I recently ran across mention of a group called The Outer Alliance, a support and advocacy group for people involved in GLBTQ speculative fiction. Their mission statement is as follows:
As a member of the Outer Alliance, I advocate for queer speculative fiction and those who create, publish and support it, whatever their sexual orientation and gender identity. I make sure this is reflected in my actions and my work.
Pretty basic and definitely something I can get behind, so I joined. I missed their Pride Day, which was on 1 September, but was just in time to see a statement go up Regarding Queer-Unfriendly Markets. The issue specifically concerned the sentiments and opinions of Mr. Jake Freivald, owner of Flash Fiction Online, who'd rejected an advertisement Crossed Genres tried to place (a paid ad, through Project Wonderful) soliciting material for their upcoming LGBTQ issue, on the basis that he didn't accept "sexually themed ads." Click the link above to see the ad in question -- there's nothing sexual about it, unless one has an "Eeek, sex, dirty!" response to the term "LGBTQ" itself.

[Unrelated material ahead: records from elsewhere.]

Calculated properties

* NbZrCN [P4/mmm]: PBEsol unit-cell parameter a 3.176 Å, lattice parameter c 4.533 Å
* Ta3Al5 [P4/mmm], Si substituting for Al (next to 8 Al and 4 Ta), 5% Si: r2SCAN unit-cell parameter a 3.944 Å, lattice parameter c 8.270 Å, mean distance between the dopant and its 12 nearest neighbours 2.801 Å, relative change in volume per atom -0.312 %
* Bi4Sb2Te9 [C2/m]: PBE+D3(BJ) unit-cell parameter a 22.60 Å, lattice parameter b 4.346 Å, lattice parameter c 11.25 Å, mass per unit volume 7.479 g/cm³, average nearest-neighbour interatomic distance 3.065 Å, β (conventional cell) 116.5 °
* Pt3S2Se4 [P-3m1], Cl substituting for Se (site 2 of 2), 1 in 16: PBE+D3(BJ) unit-cell parameter a 3.701 Å, lattice parameter c 14.44 Å, mean distance between the dopant and its 3 nearest neighbours 2.547 Å, relative change in volume per atom 0.543 %
* CdHg₂Te₃, slab model of the (010) surface, approximately 14 Å thick, {110} in cubic notation: PBEsol unit-cell parameter a 4.617 Å, lattice parameter b 6.489 Å, average nearest-neighbour interatomic distance 2.778 Å, distance between the outermost atomic planes 11.90 Å
* NiBi₂TiS₆ [R3]: PBEsol (remark: not the ground state) unit-cell parameter a 6.556 Å, lattice parameter c 16.40 Å
* ordered AlP₀.₅As₀.₅ [P3m1]: LDA unit-cell parameter a 3.912 Å, lattice parameter c 19.14 Å
* Sc₂BiAlO₆ [R3]: PBEsol unit-cell parameter a 5.338 Å, lattice parameter c 14.32 Å, mass per unit volume 5.948 g/cm³, average nearest-neighbour interatomic distance 2.002 Å, average distance between Sc and its 6 nearest neighbours 2.119 Å
* Nb₂CSn MAX phase, O incorporated on the C sublattice, doped with 25% oxygen: r2SCAN unit-cell parameter a 3.308 Å, lattice parameter c 13.48 Å, mean distance between the dopant and its 6 nearest neighbours 2.160 Å, relative change in volume per atom 0.428 %
* SrAl₂Si₂ [P3̄m1]: PBE unit-cell parameter a 4.208 Å, lattice parameter c 7.431 Å; vs experiment: a = 4.19, c = 7.429 Å (trigonal CaAl2Si2-type, powder XRD)
* ordered Ge₀.₃₇₅Si₀.₆₂₅ [Pm], Sb incorporated on the Ge sublattice (site 2 of 3), 1-in-12 replacement: r2SCAN unit-cell parameter a 6.789 Å, lattice parameter b 3.920 Å, lattice parameter c 6.786 Å, mean distance between the dopant and its 4 nearest neighbours 2.595 Å, relative change in volume per atom 1.355 %
* W6RhPt [P4/mmm], Zn substituting for Pt, 1 in 4: PBEsol unit-cell parameter a 3.944 Å, lattice parameter c 7.851 Å, mean distance between the dopant and its 12 nearest neighbours 2.779 Å, relative change in volume per atom -0.262 %
* CuSn3O4 [P4mm]: r2SCAN+rVV10 unit-cell parameter a 3.803 Å, lattice parameter c 8.998 Å
* HfMoN₂ [P3m1], Na incorporated on the Hf sublattice, 1-in-9 replacement: PBEsol unit-cell parameter a 2.970 Å, lattice parameter c 5.494 Å, mean distance between the dopant and its 6 nearest neighbours 2.307 Å, relative change in volume per atom -0.382 %
* GeSi2N4 [Pm], In substituting for Ge (site 1 of 2), 1 in 4: PBE unit-cell parameter a 7.808 Å, lattice parameter b 3.015 Å, lattice parameter c 7.934 Å, mean distance between the dopant and its 4 nearest neighbours 2.033 Å, relative change in volume per atom 3.551 %
* ordered Cd₀.₅Zn₀.₅Se [R3m]: LDA unit-cell parameter a 4.082 Å, lattice parameter c 20.21 Å, mass per unit volume 5.735 g/cm³, average nearest-neighbour interatomic distance 2.461 Å, minimum distance between any two atoms 2.405 Å
* Ta₃CrSe₈, As incorporated on the Se sublattice (site 3 of 4) in a sheet, 1-in-24 replacement: LDA unit-cell parameter a 3.398 Å, lattice parameter b 11.59 Å, distance between the outermost atomic planes 3.352 Å, mean distance between the dopant and its 3 nearest neighbours 2.577 Å, ΔA_atom/A_atom 0.099 %
* ordered Cd₀.₄Zn₀.₆Se₀.₄Te₀.₆ [R3m], P incorporated on the Te sublattice (next to 1 Cd and 3 Zn), doped with 11.1% phosphorus: PBE unit-cell parameter a 4.299 Å, mean distance between the dopant and its 4 nearest neighbours 2.386 Å, relative change in volume per atom -3.049 %
* TiSi₃C₄ [P3m1]: PBEsol unit-cell parameter a 3.134 Å, lattice parameter c 10.30 Å, mass per unit volume 3.414 g/cm³, average nearest-neighbour interatomic distance 1.900 Å, minimum distance between any two atoms 1.863 Å
* cubic rhenium trioxide, Ta incorporated on the Re sublattice, doped with 25% tantalum: PBE unit-cell parameter a 3.827 Å, mean distance between the dopant and its 6 nearest neighbours 1.964 Å
* ordered In₀.₂₅Al₀.₇₅P₀.₂₅As₀.₇₅ [Pm]: PBEsol unit-cell parameter a 6.633 Å, lattice parameter b 4.038 Å, lattice parameter c 6.999 Å
* MgCd₂Zn₃O₆ [Cm]: PBEsol unit-cell parameter a 12.35 Å, lattice parameter b 3.331 Å, lattice parameter c 7.973 Å, mass per unit volume 5.689 g/cm³, average nearest-neighbour interatomic distance 2.002 Å, β (conventional cell) 105.5 °
* ordered In₀.₄Al₀.₆ [P1̄]: PBEsol unit-cell parameter a 3.050 Å, lattice parameter b 5.697 Å, lattice parameter c 6.250 Å, mass per unit volume 5.043 g/cm³, average nearest-neighbour interatomic distance 2.842 Å, average distance between In and its 12 nearest neighbours 3.170 Å
* In4GaTe5 [C2/m]: PBEsol unit-cell parameter a 14.26 Å, lattice parameter b 4.292 Å, lattice parameter c 10.54 Å, mass per unit volume 6.907 g/cm³, average nearest-neighbour interatomic distance 3.013 Å, β (conventional cell) 119.6 °
* sylvanite AuAgTe₄: PBEsol unit-cell parameter a 8.828 Å, lattice parameter b 4.369 Å, lattice parameter c 10.12 Å; vs experiment: b = 4.478 Å (X-ray structure refinement, on the paper's own axes)
* Fe₃CoPd₄Ni₄ [Pmm2], Mn incorporated on the Fe sublattice (next to 4 Co, 4 Ni and 4 Pd), doped with 16.7% manganese: PBEsol unit-cell parameter a 3.632 Å, lattice parameter b 3.639 Å, lattice parameter c 11.10 Å, mean distance between the dopant and its 12 nearest neighbours 2.574 Å, relative change in volume per atom 0.487 %
* MAX-phase Ti₂CGa, Pb incorporated on the Ga sublattice, doped with 12.5% lead: r2SCAN unit-cell parameter a 3.087 Å, lattice parameter c 13.44 Å, mean distance between the dopant and its 12 nearest neighbours 2.994 Å, relative change in volume per atom 1.603 %
* HgAl₂Se₄ [C2]: PBEsol unit-cell parameter a 8.115 Å, lattice parameter b 10.78 Å, lattice parameter c 5.739 Å, mass per unit volume 5.338 g/cm³, average nearest-neighbour interatomic distance 2.444 Å, average distance between Al and its 4 nearest neighbours 2.409 Å; vs experiment: HgAl2Se4 (spinel, Fd-3m): density = 6.06 g/cm³ (metastable high-pressure phase, X-ray density)
* GdY [P6̄m2]: PBEsol unit-cell parameter a 3.565 Å, lattice parameter c 5.650 Å, mass per unit volume 6.574 g/cm³, average nearest-neighbour interatomic distance 3.495 Å, average distance between Gd and its 12 nearest neighbours 3.530 Å
* B1 hafnium monocarbide, Cl incorporated on the C sublattice, 1-in-16 replacement: PBE unit-cell parameter a 4.685 Å, mean distance between the dopant and its 6 nearest neighbours 2.512 Å, relative change in volume per atom 2.476 %
* NbSiC₂ [P3m1]: PBEsol unit-cell parameter a 3.207 Å, lattice parameter c 16.35 Å
* In4N3P [P-43m]: r2SCAN unit-cell parameter a 5.225 Å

The Outer Alliance wasn't trying to persuade its members to boycott Mr. Freivald's site, but was merely presenting the facts. The post opened with:
After much discussion within the Outer Alliance, a consensus has been reached that when our writers or publishers encounter a market that is specifically unwelcoming to queer content, that we ought to make sure our membership is aware of it so that they may decide individually whether or not they wish to try to conduct business with such a market.
I think that works. There's certainly a clear implication of what the organization thinks, but nobody is going to be tossed out for publishing with FFO.
In this case, the issue is purely one of principle for me, since I neither read nor write flash fiction. I certainly would want to know, though, whether the owners or people otherwise in control of a market I might be considering submitting to hold homophobic (racist, sexist, whatever) views; not only would I prefer to save my time and effort if the content of my stories might get them rejected off the bat, but I'd just as soon not have my name professionally associated with these kinds of people. Mr. Freivald is free to think whatever he likes, and to run his business likewise, but I and other writers and readers are correspondingly free to respond to his views as we please, and to choose to do business with him or not based on our responses.
If this is the sort of info Outer Alliance will be providing, then it's worth my time to poke around on their site periodically just for that. They're just getting going, though, and I hope to see a wide variety of news and information of interest coming from them. We'll see.
If you're interested, the link at the top is to their blog; becoming an actual member means joining their Google Groups site, which only requires a line or so saying why you want to join.